WHAT IS NEEDED: Would you copy every line of the listing below that includes the word "formation"?

== PROVIDED DATA

{"compound": "Pb3Zn2S5", "space_group": "R3m", "method": "HISS+SOC", "calculated band gap [eV]": 1.43}
{"compound": "CuO", "space_group": "P42/mmc", "system": "uniaxial strain ∥ [001]: -1.2%", "method": "hybrid DFT (HSE06)", "calculated band gap [eV]": 0.00}
{"compound": "YNbO4", "space_group": "I41/amd", "method": "r2SCANh", "calculated band gap [eV]": 5.47, "experimental value": "YNbO4 (C2/c): optical gap = 4.3 eV (luminescence excitation spectrum)"}
{"compound": "ScMoSnN", "space_group": "P-3m1", "method": "r2SCAN-L", "calculated band gap [eV]": 0.00}
{"compound": "AlB4P4Sb", "space_group": "I-4", "method": "DD-r2SCANH", "calculated band gap [eV]": 1.73}
{"compound": "LaNi2Ga2", "space_group": "I4/mmm", "system": "lattice fixed to that of LaAg2Ga2", "method": "PBEsol+DMFT", "calculated band gap [eV]": 0.00}
{"compound": "MgCu2GeSe4", "space_group": "I-42m", "system": "uniaxial strain ∥ [001]: +3%", "method": "evGW0@r2SCAN", "calculated band gap [eV]": 0.83}
{"compound": "CsIF6", "space_group": "R-3", "method": "HLE16", "calculated band gap [eV]": 4.48}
Computed values

r2SCAN meta-GGA gives tetragonal CoNiTe2O2 [P4mm] (-1.2% biaxial strain in the (001) plane) (remark: doubtful) a cell volume per atom of 18.0 Å³ per atom.

PET-OMat-S+D3(BJ) (machine-learned potential) predicts that trigonal Hg3Ga3Te2SeI3 [P31m] has a cell volume per atom of 31.7 Å³ per atom.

Calculated properties

crystal	space group	method	remark	result	observed
tetragonal Sr2TaPt4Si3	P-4m2	PBEsol	-	formation energy -0.82 eV/atom	-
rhombohedral Ga3AlBP5	R3m	PET-OMat-S (machine-learned potential)	without LO-TO splitting	highest zone-center phonon frequency 694 cm-1	-
orthorhombic Ti2MoAl3	Cmmm	r2SCAN	-	formation energy -0.39 eV/atom	-
orthorhombic C4H10N2O4	Pccn	PET-MAD-S 1.6+D3(BJ) (machine-learned potential)	-	volume 8.4 Å³/atom	volume 8.60 Å³/atom (293 K, diffraction)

DFT results

Task: estimate the rev-vdW-DF2 result for the reaction AlH2(Me-amd)* → AlH(Me-amd)* + H* on Ru(0001) (Me-amd: N,N'-dimethylacetamidinate) (remark: this method puts whole depositions too far uphill).
Answer: ΔE<sub>rxn</sub> (species adsorbed separately) -0.11 eV

Q: What does RPBE//rev-vdW-DF2 give for scission of surface-bound CH<sub>3</sub>NH<sub>2</sub> into surface-bound CH<sub>3</sub> and NH<sub>2</sub> on the Hf/N termination of HfN(100) (remark: not checked against measurements; the program warned about an electronic state)?
A: The ΔE<sub>rxn</sub> (species adsorbed separately) is -1.10 eV.

Q: What does optB88-vdW//r2SCAN+rVV10 give for the reaction Ru(EtCp)2 → C14H17Ru* + H* (by C-H scission; Ru(EtCp)2 = bis(ethylcyclopentadienyl)ruthenium) at a full inhibitor layer of ethanol (bound by EtOH → C2H5O* + ½ H2; 5.9 per nm²) on bare molybdenum(110) (1.54 nm² cell) (remark: not checked against measurements)?
A: The final-state energy with products adsorbed, relative to reactants at infinite separation is -0.23 eV.

Task: estimate the rev-vdW-DF2//r2SCAN+rVV10 result for the reaction [C2H3O2]* + Ru(tmm)(CO)3 → [C2H3O2]Ru(tmm)(CO)2* + CO (Ru(tmm)(CO)3 = tricarbonyl(trimethylenemethane)ruthenium) at a full inhibitor layer of acetic acid (bound by AcOH + OH* → C2H3O2* + H2O; 3.4 per nm²) on amorphous SiO2 with 4.1 OH per nm² (1.45 nm² cell) (remark: not checked against measurements; one patch of a glass that a learned potential made; the slab has a lower form).
Answer: final-state energy with products adsorbed, relative to reactants at infinite separation 0.82 eV and overall reaction energy, separated reactants to separated products 0.96 eV

Task: estimate the optB88-vdW//rev-vdW-DF2 result for C-N bond scission in adsorbed CN to give C* + N* on Al/Rh-terminated RhAl(110) (remark: not checked against measurements).
Answer: ΔE<sub>rxn</sub> (species adsorbed separately) 1.41 eV

Task: estimate the r2SCAN on r2SCAN+rVV10 geometries result for the reaction Si-CH3 + HF → Si-F + CH4 of one molecule with one Si-CH3 bond in OSG network (SiCOH) of composition Si<sub>30</sub>C<sub>10</sub>O<sub>55</sub>H<sub>30</sub> with a third as many CH3 groups as silicon atoms (at one 1.83 Å bond picked as typical, with the attacked Si bonded to 3 O and 1 C, and the leaving C to 3 H and 1 Si at angles of 110°, 111° and 112° to the bond) (remark: the same calculation in r2SCAN+rVV10 missed its lab check on reaction energies; the glass is a bond-switching model).
Answer: energy change on reaction (starting from the free gas and the empty glass, by-product lost to the gas phase, negative if energetically favoured) -1.63 eV

Q: What does optB88-vdW//rev-vdW-DF2 give for the reaction Al(CH<sub>3</sub>)<sub>3</sub>Br* + TaBr<sub>4</sub>* → Al(CH<sub>3</sub>)<sub>2</sub>Br* + Ta(CH<sub>3</sub>)Br<sub>4</sub>* on the Al-terminated Al<sub>3</sub>Ta(110) surface (remark: this method puts whole depositions too far uphill)?
A: The ΔE<sub>rxn</sub> (species adsorbed separately) is 0.44 eV.

Q: What does optB88-vdW//rev-vdW-DF2 give for the reaction Ti(C2H5)F3* + H* → TiF3* + C2H6* on Al-terminated Al3Ti(110) (remark: this method puts whole depositions too far uphill)?
A: The ΔE<sub>rxn</sub> (species adsorbed separately) is 0.05 eV.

When MnSnNi<sub>10</sub> (space group C2/m) is calculated with r2SCAN meta-GGA, the volume is 11.5 Å³/atom.

We ran DFT (PBEsol) on KMgAgTe2 (space group I-4m2) and found that its volume is 29.8 Å³/atom.

We ran DFT (PBEsol) on YCuSTe (space group R-3m) and found that its volume is 22.7 Å³/atom.

When RhPt<sub>5</sub> (space group P4/mmm) is calculated with DFT (PBEsol), the volume is 14.8 Å³/atom.

When Sr<sub>2</sub>Mg<sub>4</sub>BiSb<sub>3</sub> (space group Amm2) is calculated with r2SCAN meta-GGA, the volume is 29.9 Å³/atom.

We ran OFR2 on SrNi<sub>2</sub>As<sub>2</sub> (space group I4/mmm) and found that its volume is 17.6 Å³/atom.

We ran Vashishta (force field) on alpha-quartz SiO<sub>2</sub> (-2% biaxial strain in the (0001) plane) and found that its volume is 12.2 Å³/atom. In experiments on unstrained SiO2 (P3221), the volume is 12.57 Å³/atom (diffraction).

When TiCo<sub>4</sub>Pt (space group F-43m) is calculated with r2SCAN meta-GGA (remark: doubtful), the volume is 12.3 Å³/atom.

When B<sub>4</sub>N<sub>2</sub>AsP (space group Pm) (at 3 GPa) is calculated with r2SCAN+rVV10, the volume is 8.9 Å³/atom.

When wurtzite CdS (-0.75% uniaxial strain along [1-100]) is calculated with DFT-LDA, the volume is 24.0 Å³/atom. As measured, unstrained CdS (P63mc) has a volume of 25.12 Å³/atom (diffraction).

We ran r2SCAN meta-GGA on Y<sub>3</sub>CuAl<sub>5</sub> (space group P-62m) and found that its volume is 20.3 Å³/atom.

We ran GAM on ZrTiHf<sub>2</sub>O<sub>8</sub> (space group C222) and found that its volume is 13.7 Å³/atom.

{"compound": "MgVAsO6", "space_group": "Cm", "method": "DFT-LDA", "computed band gap Eg [eV]": 2.14}
{"compound": "AlB2N3", "space_group": "Cc", "system": "(010) surface, 8.0 Å film", "method": "HSE06@PBE", "computed band gap Eg [eV]": 3.75}
{"compound": "hexagonal lanthanum oxide(0001) slab", "system": "slab thickness = 18.5 Å", "method": "PBE+D3(BJ)", "computed band gap Eg [eV]": 3.96, "experiment": "bulk La2O3 (P-3m1): band gap = 6.0 eV (approximate)"}
{"compound": "MoW5C3Si3", "space_group": "P31m", "method": "DFT (PBEsol)", "computed band gap Eg [eV]": 0.00}
{"compound": "TiAgAl2(110) slab", "space_group": "P4/mmm", "system": "slab thickness = 10.2 Å", "method": "DFT (PBE)", "computed band gap Eg [eV]": 0.00}
{"compound": "In5GaP3As3", "space_group": "Cm", "method": "revPBE", "computed band gap Eg [eV]": 0.27}
{"compound": "CdTeMoO6", "space_group": "P-421m", "method": "rev-vdW-DF2", "computed band gap Eg [eV]": 2.99, "experiment": "band gap = 3.59 eV (tetragonal)"}
{"compound": "silica (SiO2)", "space_group": "C2221", "system": "(110) surface, slab thickness = 4.3 Å", "method": "HSEsol", "computed band gap Eg [eV]": 7.45, "experiment": "bulk SiO2 (phase not stated): band gap = 9.0 eV (300 K)"}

====

TASK SOLUTION:
tetragonal Sr2TaPt4Si3	P-4m2	PBEsol	-	formation energy -0.82 eV/atom	-
orthorhombic Ti2MoAl3	Cmmm	r2SCAN	-	formation energy -0.39 eV/atom	-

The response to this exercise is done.